Agreement Number Four: Always Do Your Best

Can you imagine how awesome and guilt-free every aspect of our life would be if we always did our best? No unnecessary pressure to be perfect, just to be the best we can be at that moment. We are not robots; what is our best today when we’re feeling energized and ready to take on the world may not be our best tomorrow when we’re feeling drained and overwhelmed with tasks. If we do the best that we can do in that moment – no matter our mood, energy level, or what is demanded of us – well, you really can’t ask more of yourself (or others). Doing your best in your relationship means that whatever your partners needs, demands, or requests of you – you will do your best to meet it and to strengthen the relationship. And you will always give the best that you can give of yourself in any situation. This doesn’t mean you allow yourself to be a doormat; doing your best includes being able to say ‘no’ when there is something you really cannot do.

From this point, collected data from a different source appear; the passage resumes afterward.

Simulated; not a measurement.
{"formula": "TiFe2Ir", "space_group": "F-43m", "property": "magnetic ground state among collinear orders", "method": {"name": "r²SCAN", "program": "dft", "known_error": "On metals of V to Ni other than oxides and halides in our tests, it told rightly whether a magnet has a net moment or is an antiferromagnet in 82 of 96, made strong magnets' net moments 14% too large on average, and gave moments to 13 of 22 that have no magnetic order. Its competing phases and elements may have used any of our builds. Put on one zero, their energies agreed within 0.13 meV per atom in nine of ten, but about one magnetic run in fifty ended in another state."}, "notes": ["The moments are spins alone, and a site's is that within a sphere whose radius is about 0.4 of its atom's shortest bond.", "A label such as Fe1 counts that element's sites, in the structure's order.", "The values with spin–orbit coupling rest on a further run, with no atom moved and the spins started along c. All the others leave it out.", "Moments that are too large can reverse the polarisation's sign, as they do in iron.", "r²SCAN puts the magnetic metals Cr, Fe and Co too low in energy beside many of their compounds, so one that has been made can seem unstable, most of all where that element is among its competing phases.", "In our tests r²SCAN made most magnetic metals' net moments too large, a few by over half. A weak moment can be several times too large, and even a large one may not be real."], "caution": "Some of these results are doubtful; see the notes after them.", "values": {"magnetic_order": "ferromagnetic", "kind_of_order_is_decided_in_this_method": true, "net_moment_μB_per_formula_unit": 5.0, "magnetisation_T": 1.09, "site_moments_μB": {"Ti": -0.48, "Fe1": 3.14, "Fe2": 2.31, "Ir": 0.5}, "spin_polarisation_at_fermi_level_percent": -3, "with_spin_orbit": {"sizes_of_spin_moments_μB": {"Ti": 0.47, "Fe": {"from": 2.32, "to": 3.14}, "Ir": 0.49}, "net_spin_moment_μB_per_formula_unit": 5.02}, "without_it_on_the_same_k_points": {"sizes_of_spin_moments_μB": {"Ti": 0.48, "Fe": {"from": 2.32, "to": 3.14}, "Ir": 0.51}, "net_spin_moment_μB_per_formula_unit": 5.01}, "list_of_orders": [{"order": "parallel spins", "energy_meV_per_magnetic_atom": 0}, {"order": "spins opposed in 1/4 of the Fe1–Fe2 pairs at 2.59 Å, half of the Fe2–Fe2 pairs at 4.23 Å and 7/12 of the Fe1–Fe2 pairs at 4.96 Å", "energy_meV_per_magnetic_atom": 195}, {"order": "spins opposed in 1/4 of the Fe1–Fe2 pairs at 2.59 Å, half of the Fe2–Fe2 pairs at 4.23 Å and 3/4 of the Fe1–Fe2 pairs at 4.96 Å", "energy_meV_per_magnetic_atom": 209}, {"order": "spins opposed in all of the Fe1–Fe2 pairs at 2.59 Å, none of the Fe2–Fe2 pairs at 4.23 Å and all of the Fe1–Fe2 pairs at 4.96 Å", "energy_meV_per_magnetic_atom": 519}]}, "structure": {"cell": {"a": 5.983}, "sites": [["Ti", "4a", 0, 0, 0], ["Fe", "4b", 0.5, 0.5, 0.5], ["Fe", "4c", 0.25, 0.25, 0.25], ["Ir", "4d", 0.75, 0.75, 0.75]], "relaxed_in": "r²SCAN", "starting_structure": "a calculated one from the Open Quantum Materials Database"}, "ground_state": {"method": "r²SCAN", "program": "dft", "energy_above_hull_meV_per_atom": 51}, "notes_on_the_results": {"notes": ["By their coarse meshes of k-points, the list's energies can be several meV off.", "The polarisation is averaged over about 0.1 eV, and is negative since it favours the minority spin.", "The opposed moments on Ti are too small to count in the order's name, and over 0.5 μB they would make it ferrimagnetic.", "This is the lowest state found from 15 collinear starts. The list's distances and energies, per Fe, are from rougher runs with fewer k-points, on the structure relaxed from parallel spins. With the two compared states relaxed and with the full k-points, the best other state (spins opposed in 1/4 of the Fe1–Fe2 pairs at 2.59 Å, half of Fe2–Fe2 at 4.23 Å and 3/4 of Fe1–Fe2 at 4.96 Å) lies 197 meV per Fe higher. The list leaves out further states, from +319 up."]}}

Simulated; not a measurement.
{"formula": "Cs2Hf(BO3)2", "space_group": "R-3m", "property": "Bader charges", "method": {"name": "r²SCAN+rVV10, with Bader's analysis of the density", "program": "our DFT code", "known_error": "In our tests on over 100 crystals, our DFT code's and VASP's mean charges of an element differed by 0.01 e in the median, and by about 0.3 e at most, in perchlorates, where our DFT code's match a calculation with all the electrons."}, "notes": ["A Bader charge is not an oxidation state: in a salt it's usually smaller, and in an alloy it also counts how the atoms share the space.", "Our own script averages the atoms' charges, and gives any maximum of the density on a bond between two like atoms of a non-metal or metalloid to those atoms.", "The values leave out spin–orbit coupling.", "The remaining notes are on the crystal's structure and ground state.", "The gap in r²SCAN+rVV10 is typically 20 to 30% too narrow, by our tests."], "caution": "The crystal's structure or ground state is in some doubt; see the notes after the results.", "structure": {"cell": {"a": 5.354, "c": 20.263}, "sites": [["Cs", "6c", 0, 0, 0.2119], ["Hf", "3a", 0, 0, 0], ["B", "6c", 0, 0, 0.3905], ["O", "18h", 0.1489, 0.8511, 0.608]], "relaxed_in": "r²SCAN+rVV10", "starting_structure": "a calculated one, made by putting other elements into a structure from the Materials Project or the Crystallography Open Database and relaxing it with the learned potential PET-OMat"}, "values": {"mean_charges_e": {"Cs": 0.85, "Hf": 2.79, "B": 2.41, "O": -1.55}, "mean_basin_volumes_Å3": {"Cs": 30.4, "Hf": 10.0, "B": 1.7, "O": 15.5}}, "ground_state": {"method": "r²SCAN+rVV10", "program": "our DFT code", "energy_above_hull_meV_per_atom": 0, "magnetic_order": "none"}, "notes_on_the_results": {"notes": ["The remaining notes are on the crystal's structure and ground state.", "The crystal's strongest bonds, judged by their lengths, formed layers before its relaxation, and now form a three-dimensional network."]}, "run_times": {"this_property": ["Our DFT code, r²SCAN+rVV10 single point with Bader charges (11 atoms, 245 k-points): 15 s on 4 vCPUs (AMD EPYC)."]}}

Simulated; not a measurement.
{"formula": "Mg3AgAu6", "space_group": "P2_1/m", "property": "electric field gradients and quadrupole couplings", "method": {"name": "r²SCAN", "program": "dft", "known_error": "In our tests on 74 crystals, 83 quadrupole couplings of various elements lay typically 10% from the measured ones, and within 25% four times in five, though small ones can be far off."}, "notes": ["The gradients are for atoms at rest. Vzz is the tensor's principal value of largest size. A coupling is the size of eQVzz/h, for the isotope's tabulated quadrupole moment Q (Stone, IAEA, INDC(NDS)-0833, 2021). A site's number counts its element's sites in the structure's order. The gradients are calculated with harder PAW data than usual, which can change the gradients at elements other than Au by about a tenth.", "Spin–orbit coupling is left out, which can move the gradients at and beside Au. In our tests it moved some heavy elements' by next to nothing, and Bi's in Bi₂Se₃ by over half."], "caution": "Some of these results are doubtful; see the notes after them.", "values": {"sites": {"Mg1": {"Vzz_1e21_V_per_m2": -0.21, "asymmetry": 0.61, "isotope": "25Mg", "quadrupole_coupling_size_MHz": 1.03, "highest_NQR_line_MHz": 0.291}, "Mg2": {"Vzz_1e21_V_per_m2": -0.15, "asymmetry": 0.42, "isotope": "25Mg", "quadrupole_coupling_size_MHz": 0.712, "highest_NQR_line_MHz": 0.207}, "Mg3": {"Vzz_1e21_V_per_m2": 0.42, "asymmetry": 0.21, "isotope": "25Mg", "quadrupole_coupling_size_MHz": 2.04, "highest_NQR_line_MHz": 0.607}, "Ag": {"Vzz_1e21_V_per_m2": 3.44, "asymmetry": 0.19}}}, "structure": {"cell": {"a": 7.711, "b": 4.768, "c": 10.153, "beta": 111.24}, "sites": [["Mg", "2e", 0.0741, 0.25, 0.2245], ["Mg", "2e", 0.2916, 0.25, 0.0173], ["Mg", "2e", 0.6776, 0.25, 0.6201], ["Ag", "2e", 0.8848, 0.25, 0.4284], ["Au", "2e", 0.0852, 0.25, 0.7242], ["Au", "2e", 0.2883, 0.25, 0.5224], ["Au", "2e", 0.4698, 0.25, 0.3194], ["Au", "2e", 0.4989, 0.25, 0.8297], ["Au", "2e", 0.6885, 0.25, 0.1308], ["Au", "2e", 0.8961, 0.25, 0.9259]], "relaxed_in": "r²SCAN", "starting_structure": "a calculated one from the Alexandria database"}, "ground_state": {"method": "r²SCAN", "program": "dft", "energy_above_hull_meV_per_atom": 8, "magnetic_order": "none"}, "notes_on_the_results": {"notes": ["At Au1, a coarser mesh of k-points changes the gradient by 9%.", "At Au4, a coarser mesh of k-points changes the gradient by 9%.", "At Au6, a coarser mesh of k-points changes the gradient by 7%.", "By Löwdin's projections, Au2's d orbitals hold 9.81 electrons, and dxy + dx²−y² − (dxz + dyz)/2 − dz² is +0.01, with z along the axis of Vzz; Au3's d orbitals hold 9.81 electrons, and dxy + dx²−y² − (dxz + dyz)/2 − dz² is −0.01, with z along the axis of Vzz; Au5's d orbitals hold 9.81 electrons, and dxy + dx²−y² − (dxz + dyz)/2 − dz² is 0.00, with z along the axis of Vzz. These counts move charge from anions to cations, so they compare only between sites with like neighbours, and to about 0.03 electron. A positive imbalance makes Vzz more positive, but uneven p orbitals, which aren't counted, often outweigh it.", "At Mg1, Mg2, Mg3 and Ag, a coarser mesh of k-points may change the gradient by up to a quarter, or by 0.04 × 10²¹ V/m² where it is small."]}, "run_times": {"this_property": ["r²SCAN single point with electric field gradients, 2 runs (20 atoms, 800 eV cutoff): 57 s (270 k-points) and 89 s (560 k-points) on 16 vCPUs (AMD EPYC).", "r²SCAN single point (20 atoms, 270 k-points): 28 s on 16 vCPUs (AMD EPYC).", "Together these used 46 vCPU-minutes."]}}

Let’s say you’ve got a project deadline on Monday and you’ve set the weekend aside to completing it and it happens to be the same weekend that the family is celebrating your sister-in-law’s birthday with a big bash and your husband insists that you attend. What is your best in this situation? You may feel a lot of pressure to attend the bash, but you know that doing so will likely result in missing the deadline or submitting less-than-stellar results, and no matter which you choose to do – you will feel guilty. To do your best would be to brainstorm all possible compromises to the scenario and decide on the one that feels like your personal best solution. Maybe you can move the work deadline to the following Monday, or maybe you can agree to block out two hours to celebrate with your family, and then go back to work on the project, or maybe you have to decline the bash this year. Whatever the ultimate decision, let it be decided upon calmly and with compassion for the pressure everyone is under – including yourself. Always do your best.

I would love to hear what you what you think of The Four Agreements. Have you read the book? Do you think they could help your relationships? How would you apply them in your life?